* **Work order**
According to the article on Nessun Rimorso, how many objects does Alberto Corradi choose to draw?

The European Court of Human Rights condemned Italy for what had happened in Genoa and called for legislative changes after allegations of torture emerged. Furthermore, Amnesty International called it “the worst suspension of democracy in western Europe since WWII.”
A prism of different perspectives
Nessun Rimorso incorporates comics, journalism, fiction, and investigative aspects. As a result, it’s a prism of different perspectives, as some of the artists attended Genoa G8 while others were not there. Zerocalcare had become known as a brilliant comic reporter with Kobane Calling (2015), a first-person view on the then-ongoing conflict between Kurdish volunteers and fighters from Islamic State in north-eastern Syria. In Nessun Rimorso he tells the story as he does best: from the perspective of his 17-year-old self, who went to Genoa full of hope and instead found himself on the receiving end of violence.
On the other hand, authors such as Rita Petruccioli weren’t in Genoa at all at the time of the clashes but got word from other people of what had happened there. She shows how she ‘virtually’ met Carlo Giuliani, thanks to those who kept his memory alive. Claudio Calia tells some crucial moments of the G8 trials he attended personally in the form of a short graphic novel. Maicol & Mirco stage a dialogue between father and son. The father doesn’t want to admit he went to Genoa G8 in 2001 because he recognizes the world has changed for the worst after those days. Alberto Corradi chooses to draw eight highly significant objects used during the clashes and during the events that unfolded subsequently at the Bolzaneto police barracks and the Diaz-Pertini school.
Comics and collective traumas
Nessun Rimorso follows the established tradition of the politicized graphic novel, or comic, whose subjects are often current affairs-related topics. One prime exponent of this craft is the Maltese-American cartoonist and journalist Joe Sacco, well-known for his graphic novels on Bosnia and Palestine. The most influential Italian comic journalist is indeed Zerocalcare. Comics have proved an effective medium to deal with the more contentious and difficult areas of history. For instance, Art Spiegelman won a Pulitzer Prize in 1992 for the graphic novel Maus, which depicts the Holocaust seen through his father’s eyes. In Persepolis, Marjane Satrapi effectively narrates the experience of being a woman in modern Iran, somebody grieving for the losses of her family and her people.
Nessun Rimorso is also a tool of collective memory. A way to talk about the events that took place in Genoa 2001 to people who know little or nothing about it, a message to both younger and older generations. As the authors say, memory is a collective gear. It takes a crowd to work. Moreover, as the movie The Trial of the Chicago Seven does, it tells how a story about repression from the past can reverberate today.

* **Provided information**
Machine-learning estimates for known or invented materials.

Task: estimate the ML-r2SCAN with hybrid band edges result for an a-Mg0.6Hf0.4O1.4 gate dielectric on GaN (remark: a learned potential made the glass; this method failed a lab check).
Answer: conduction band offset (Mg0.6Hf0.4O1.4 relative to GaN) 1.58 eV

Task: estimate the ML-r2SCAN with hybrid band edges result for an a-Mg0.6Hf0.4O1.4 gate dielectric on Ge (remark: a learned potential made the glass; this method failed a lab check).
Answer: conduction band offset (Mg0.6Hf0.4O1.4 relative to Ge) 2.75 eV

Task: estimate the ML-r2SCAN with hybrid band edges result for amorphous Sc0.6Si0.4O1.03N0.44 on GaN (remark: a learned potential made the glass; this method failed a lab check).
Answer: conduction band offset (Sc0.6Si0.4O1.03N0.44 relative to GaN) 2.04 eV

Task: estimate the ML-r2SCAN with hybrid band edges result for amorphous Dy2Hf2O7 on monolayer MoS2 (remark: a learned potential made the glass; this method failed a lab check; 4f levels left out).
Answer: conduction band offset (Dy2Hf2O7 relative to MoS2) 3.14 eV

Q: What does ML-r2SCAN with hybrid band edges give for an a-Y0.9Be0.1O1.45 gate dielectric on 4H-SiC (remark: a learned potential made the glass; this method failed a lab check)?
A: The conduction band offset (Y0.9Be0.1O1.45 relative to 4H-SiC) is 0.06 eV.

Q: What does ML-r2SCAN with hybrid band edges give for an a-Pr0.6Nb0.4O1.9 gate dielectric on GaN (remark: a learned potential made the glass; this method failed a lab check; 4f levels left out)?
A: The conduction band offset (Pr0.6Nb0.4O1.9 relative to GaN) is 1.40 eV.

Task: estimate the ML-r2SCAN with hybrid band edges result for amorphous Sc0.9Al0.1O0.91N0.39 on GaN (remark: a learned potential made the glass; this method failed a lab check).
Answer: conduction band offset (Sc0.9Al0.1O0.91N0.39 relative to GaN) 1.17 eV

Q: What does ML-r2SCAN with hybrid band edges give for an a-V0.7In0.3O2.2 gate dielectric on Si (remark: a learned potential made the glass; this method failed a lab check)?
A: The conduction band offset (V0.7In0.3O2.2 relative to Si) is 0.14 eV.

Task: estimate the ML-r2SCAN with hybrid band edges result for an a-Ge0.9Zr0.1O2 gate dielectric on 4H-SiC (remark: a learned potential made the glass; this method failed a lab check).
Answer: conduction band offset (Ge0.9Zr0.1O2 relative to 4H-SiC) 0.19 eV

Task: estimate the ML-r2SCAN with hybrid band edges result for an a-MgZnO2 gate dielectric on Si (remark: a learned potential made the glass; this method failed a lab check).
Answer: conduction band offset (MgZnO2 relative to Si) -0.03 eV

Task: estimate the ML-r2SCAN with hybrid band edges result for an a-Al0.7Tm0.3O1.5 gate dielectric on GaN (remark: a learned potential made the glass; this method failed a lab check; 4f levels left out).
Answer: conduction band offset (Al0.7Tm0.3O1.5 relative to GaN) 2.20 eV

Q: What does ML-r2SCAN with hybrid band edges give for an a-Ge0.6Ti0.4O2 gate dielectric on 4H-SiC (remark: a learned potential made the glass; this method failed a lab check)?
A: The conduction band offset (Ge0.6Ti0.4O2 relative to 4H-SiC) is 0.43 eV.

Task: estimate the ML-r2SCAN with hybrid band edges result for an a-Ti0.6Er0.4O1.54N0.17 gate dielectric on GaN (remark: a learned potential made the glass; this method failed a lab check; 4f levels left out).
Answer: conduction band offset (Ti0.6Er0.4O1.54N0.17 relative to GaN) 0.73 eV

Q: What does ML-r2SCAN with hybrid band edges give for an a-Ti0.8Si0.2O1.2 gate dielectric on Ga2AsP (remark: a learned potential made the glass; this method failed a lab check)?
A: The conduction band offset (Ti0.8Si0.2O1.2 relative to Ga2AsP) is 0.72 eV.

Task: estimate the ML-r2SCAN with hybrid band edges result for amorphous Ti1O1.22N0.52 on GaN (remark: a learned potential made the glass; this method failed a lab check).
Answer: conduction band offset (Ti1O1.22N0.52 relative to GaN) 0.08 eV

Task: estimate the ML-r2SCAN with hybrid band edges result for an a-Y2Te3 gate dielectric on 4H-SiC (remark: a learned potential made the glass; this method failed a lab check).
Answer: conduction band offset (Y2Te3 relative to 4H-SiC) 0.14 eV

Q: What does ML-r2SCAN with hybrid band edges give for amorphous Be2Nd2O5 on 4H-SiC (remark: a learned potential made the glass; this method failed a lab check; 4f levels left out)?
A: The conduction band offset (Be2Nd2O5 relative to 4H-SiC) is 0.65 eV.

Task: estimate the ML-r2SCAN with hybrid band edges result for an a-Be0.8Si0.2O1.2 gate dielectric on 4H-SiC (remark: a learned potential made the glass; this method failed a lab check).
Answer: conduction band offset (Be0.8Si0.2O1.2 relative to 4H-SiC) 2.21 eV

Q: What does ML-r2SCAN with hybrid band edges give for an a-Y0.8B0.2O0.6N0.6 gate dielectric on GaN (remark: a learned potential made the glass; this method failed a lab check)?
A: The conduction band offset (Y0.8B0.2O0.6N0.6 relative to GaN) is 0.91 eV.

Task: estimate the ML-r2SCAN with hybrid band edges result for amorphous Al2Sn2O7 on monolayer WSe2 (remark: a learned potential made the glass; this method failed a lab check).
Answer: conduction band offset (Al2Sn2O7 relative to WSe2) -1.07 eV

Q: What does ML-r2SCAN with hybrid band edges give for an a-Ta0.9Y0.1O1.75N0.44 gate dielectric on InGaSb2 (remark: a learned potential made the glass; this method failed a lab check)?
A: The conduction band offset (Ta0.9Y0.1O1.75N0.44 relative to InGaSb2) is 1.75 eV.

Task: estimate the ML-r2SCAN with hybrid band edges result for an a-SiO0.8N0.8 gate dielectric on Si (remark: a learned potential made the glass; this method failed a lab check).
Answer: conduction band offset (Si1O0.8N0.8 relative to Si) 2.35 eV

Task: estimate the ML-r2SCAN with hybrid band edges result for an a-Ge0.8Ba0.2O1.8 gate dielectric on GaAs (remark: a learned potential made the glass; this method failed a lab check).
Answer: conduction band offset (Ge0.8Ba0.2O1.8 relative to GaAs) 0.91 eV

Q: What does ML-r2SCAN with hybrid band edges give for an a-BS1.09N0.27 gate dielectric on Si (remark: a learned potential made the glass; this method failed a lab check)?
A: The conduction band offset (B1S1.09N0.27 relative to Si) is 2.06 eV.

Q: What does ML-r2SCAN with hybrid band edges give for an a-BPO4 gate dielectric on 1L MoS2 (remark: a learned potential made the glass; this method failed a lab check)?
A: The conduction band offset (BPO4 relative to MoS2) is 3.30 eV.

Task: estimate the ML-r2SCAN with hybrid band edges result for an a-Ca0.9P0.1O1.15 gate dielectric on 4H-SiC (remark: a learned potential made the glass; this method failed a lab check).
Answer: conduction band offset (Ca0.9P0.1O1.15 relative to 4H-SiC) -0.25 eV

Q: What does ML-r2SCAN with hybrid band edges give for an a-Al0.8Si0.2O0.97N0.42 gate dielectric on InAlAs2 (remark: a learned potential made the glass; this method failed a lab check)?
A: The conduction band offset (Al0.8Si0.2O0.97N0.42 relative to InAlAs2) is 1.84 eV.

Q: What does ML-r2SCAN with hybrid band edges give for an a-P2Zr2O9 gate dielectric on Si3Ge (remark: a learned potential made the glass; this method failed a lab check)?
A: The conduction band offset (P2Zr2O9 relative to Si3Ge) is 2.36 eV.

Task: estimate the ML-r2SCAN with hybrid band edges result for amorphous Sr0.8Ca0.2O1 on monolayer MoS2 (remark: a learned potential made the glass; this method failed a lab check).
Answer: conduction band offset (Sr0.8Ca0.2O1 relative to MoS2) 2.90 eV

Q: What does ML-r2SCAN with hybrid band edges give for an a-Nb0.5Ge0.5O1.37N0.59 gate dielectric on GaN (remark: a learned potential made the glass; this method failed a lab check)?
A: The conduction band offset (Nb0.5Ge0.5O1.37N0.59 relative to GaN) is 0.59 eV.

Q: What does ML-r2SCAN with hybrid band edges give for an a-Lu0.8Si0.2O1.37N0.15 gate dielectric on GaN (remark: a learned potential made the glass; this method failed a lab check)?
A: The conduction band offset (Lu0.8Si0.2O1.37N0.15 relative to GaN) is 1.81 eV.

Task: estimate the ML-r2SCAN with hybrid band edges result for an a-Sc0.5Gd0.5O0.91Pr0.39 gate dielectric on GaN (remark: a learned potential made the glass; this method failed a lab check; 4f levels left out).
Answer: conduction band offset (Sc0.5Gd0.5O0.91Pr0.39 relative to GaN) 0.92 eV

--

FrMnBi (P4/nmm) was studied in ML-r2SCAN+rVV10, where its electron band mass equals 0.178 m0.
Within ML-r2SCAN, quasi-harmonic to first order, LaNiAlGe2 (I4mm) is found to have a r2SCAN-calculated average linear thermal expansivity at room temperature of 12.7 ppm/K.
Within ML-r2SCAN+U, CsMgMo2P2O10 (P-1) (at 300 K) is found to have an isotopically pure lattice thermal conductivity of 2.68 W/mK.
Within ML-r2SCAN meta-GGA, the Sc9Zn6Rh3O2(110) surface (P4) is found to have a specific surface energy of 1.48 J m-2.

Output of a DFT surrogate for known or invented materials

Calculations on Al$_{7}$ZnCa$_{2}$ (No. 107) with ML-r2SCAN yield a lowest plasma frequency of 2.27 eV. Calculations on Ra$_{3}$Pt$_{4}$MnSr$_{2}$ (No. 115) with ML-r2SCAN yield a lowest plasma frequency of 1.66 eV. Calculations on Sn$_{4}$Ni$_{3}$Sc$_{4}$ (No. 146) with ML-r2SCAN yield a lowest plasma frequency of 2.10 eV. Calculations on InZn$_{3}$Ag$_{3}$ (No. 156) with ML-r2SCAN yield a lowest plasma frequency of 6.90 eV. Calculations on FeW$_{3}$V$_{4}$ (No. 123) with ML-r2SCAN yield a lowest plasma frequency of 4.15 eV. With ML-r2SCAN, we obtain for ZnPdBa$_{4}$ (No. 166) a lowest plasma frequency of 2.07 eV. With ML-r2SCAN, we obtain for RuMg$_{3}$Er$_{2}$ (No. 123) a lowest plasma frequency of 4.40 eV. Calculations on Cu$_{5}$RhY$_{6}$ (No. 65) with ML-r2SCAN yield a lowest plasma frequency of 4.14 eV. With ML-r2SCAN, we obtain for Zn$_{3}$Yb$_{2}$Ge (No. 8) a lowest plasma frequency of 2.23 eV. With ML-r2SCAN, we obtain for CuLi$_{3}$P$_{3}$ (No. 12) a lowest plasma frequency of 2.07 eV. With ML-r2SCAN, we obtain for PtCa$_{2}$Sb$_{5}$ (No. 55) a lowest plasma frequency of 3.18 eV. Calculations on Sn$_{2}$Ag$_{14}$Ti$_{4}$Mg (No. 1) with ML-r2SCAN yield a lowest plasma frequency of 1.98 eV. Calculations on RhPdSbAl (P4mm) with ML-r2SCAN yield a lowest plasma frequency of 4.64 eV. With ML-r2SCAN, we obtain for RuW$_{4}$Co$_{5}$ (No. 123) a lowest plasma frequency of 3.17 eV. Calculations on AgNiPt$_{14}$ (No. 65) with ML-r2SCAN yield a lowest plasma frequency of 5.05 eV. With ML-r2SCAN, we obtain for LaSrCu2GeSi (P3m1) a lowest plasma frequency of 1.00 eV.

* **Problem solution**
Eight.